● **Instructions to follow**
Check each statement against the text on the GAIA fuel cell project and answer yes if it agrees or no if it does not, quoting the deciding words exactly.
1. The FCH JU 2024 performance target for light duty vehicles was reached for the first time in June 2022.
2. According to fuel cell system simulations, running at more than 100 °C is very favorable for system architecture and lower cost.
3. The stacks that were built and provided to WP6 had 4 and 10 cells.

● **Extracted text**
_ _ _ _ _
The two major achievements in terms of project metrics correspond to the FCH JU 2024 performance target for light duty vehicles, first reached in June 2021, and again in June 2022, and on reducing the voltage loss rate with the final MEAs in a short stack to within the target range over the first 600 hours of operation of an automotive drive cycle, including (and in particular) at 105 °C. Cognisant of the challenge of reaching a sufficiently low degradation rate (11-14 µV/h) consistent with reaching the 6,000 hour lifetime target while also, with the same MEAs, achieving the 1.8 W/cm2 power density at high current density (3 A/cm2) target, the outcomes of GAIA represent an important step forward for fuel cell transport MEA technology. The results are all the more important that they were obtained with MEAs using materials developed and up-scaled in GAIA.
WP2 dealt with the requirements, test methods, operating conditions and performance benchmarking for a unified approach to the evaluation of GAIA MEAs and MEA components. Fuel cell system simulations showed that operating temperatures of >100 °C are very favourable for system architecture and lower cost. Operating conditions for fuel cell stack operation (including operating points at 105 °C), single cell and stack operating conditions were set up and subsequently revised for improved stack performance while remaining within the boundary conditions of operation of a fuel cell vehicle. Several 4- and 10-cell stacks were built and provided to WP6. The cost analysis of WP2 reached two important conclusions: firstly that recycling (catalyst and ionomer) has the potential to significantly reduce MEA cost, and that, with this, the cost per kW of the final GAIA MEA approaches the 6 €/kW target of the FCH JU 2019 annual working plan.
_ _ _ _ _
● **Data**
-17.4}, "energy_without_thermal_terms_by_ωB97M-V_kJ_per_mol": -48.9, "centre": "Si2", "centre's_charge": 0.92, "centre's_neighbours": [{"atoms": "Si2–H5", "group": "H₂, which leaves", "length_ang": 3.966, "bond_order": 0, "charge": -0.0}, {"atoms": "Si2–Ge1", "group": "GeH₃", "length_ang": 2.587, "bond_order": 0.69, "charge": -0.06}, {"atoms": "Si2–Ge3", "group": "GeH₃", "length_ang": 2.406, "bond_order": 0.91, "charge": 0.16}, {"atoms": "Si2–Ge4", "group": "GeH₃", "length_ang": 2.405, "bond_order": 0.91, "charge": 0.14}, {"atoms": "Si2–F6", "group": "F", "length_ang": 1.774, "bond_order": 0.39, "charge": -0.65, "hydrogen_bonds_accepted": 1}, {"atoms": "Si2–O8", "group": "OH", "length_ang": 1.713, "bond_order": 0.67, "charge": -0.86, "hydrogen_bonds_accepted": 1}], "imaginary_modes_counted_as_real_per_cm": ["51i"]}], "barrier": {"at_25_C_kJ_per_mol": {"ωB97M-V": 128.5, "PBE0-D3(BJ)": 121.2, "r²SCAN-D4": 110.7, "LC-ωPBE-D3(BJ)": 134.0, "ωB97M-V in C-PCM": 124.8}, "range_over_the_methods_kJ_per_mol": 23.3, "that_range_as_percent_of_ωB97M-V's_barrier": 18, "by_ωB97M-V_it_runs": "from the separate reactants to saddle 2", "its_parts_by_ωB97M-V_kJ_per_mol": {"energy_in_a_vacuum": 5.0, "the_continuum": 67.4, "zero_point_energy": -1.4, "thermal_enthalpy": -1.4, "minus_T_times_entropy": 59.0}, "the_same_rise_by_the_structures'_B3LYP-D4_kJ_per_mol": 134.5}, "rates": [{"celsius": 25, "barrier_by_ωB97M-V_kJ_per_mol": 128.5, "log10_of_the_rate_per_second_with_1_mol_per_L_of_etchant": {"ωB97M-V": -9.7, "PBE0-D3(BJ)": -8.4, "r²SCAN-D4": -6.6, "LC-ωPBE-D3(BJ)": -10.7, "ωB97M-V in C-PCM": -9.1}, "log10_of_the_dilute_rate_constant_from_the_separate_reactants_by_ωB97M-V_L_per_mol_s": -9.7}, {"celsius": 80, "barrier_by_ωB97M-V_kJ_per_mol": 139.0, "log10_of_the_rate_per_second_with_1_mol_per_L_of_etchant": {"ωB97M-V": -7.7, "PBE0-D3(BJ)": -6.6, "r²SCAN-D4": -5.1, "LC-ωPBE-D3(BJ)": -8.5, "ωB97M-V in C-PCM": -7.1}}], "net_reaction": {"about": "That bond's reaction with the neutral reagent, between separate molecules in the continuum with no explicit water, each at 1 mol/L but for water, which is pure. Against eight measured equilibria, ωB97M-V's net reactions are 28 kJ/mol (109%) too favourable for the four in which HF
_ _ _ _ _
● **Expected output**
1. No: "first reached in June 2021, and again in June 2022"
2. Yes: "Fuel cell system simulations showed that operating temperatures of >100 °C are very favourable for system architecture and lower cost"
3. Yes: "Several 4- and 10-cell stacks were built and provided to WP6"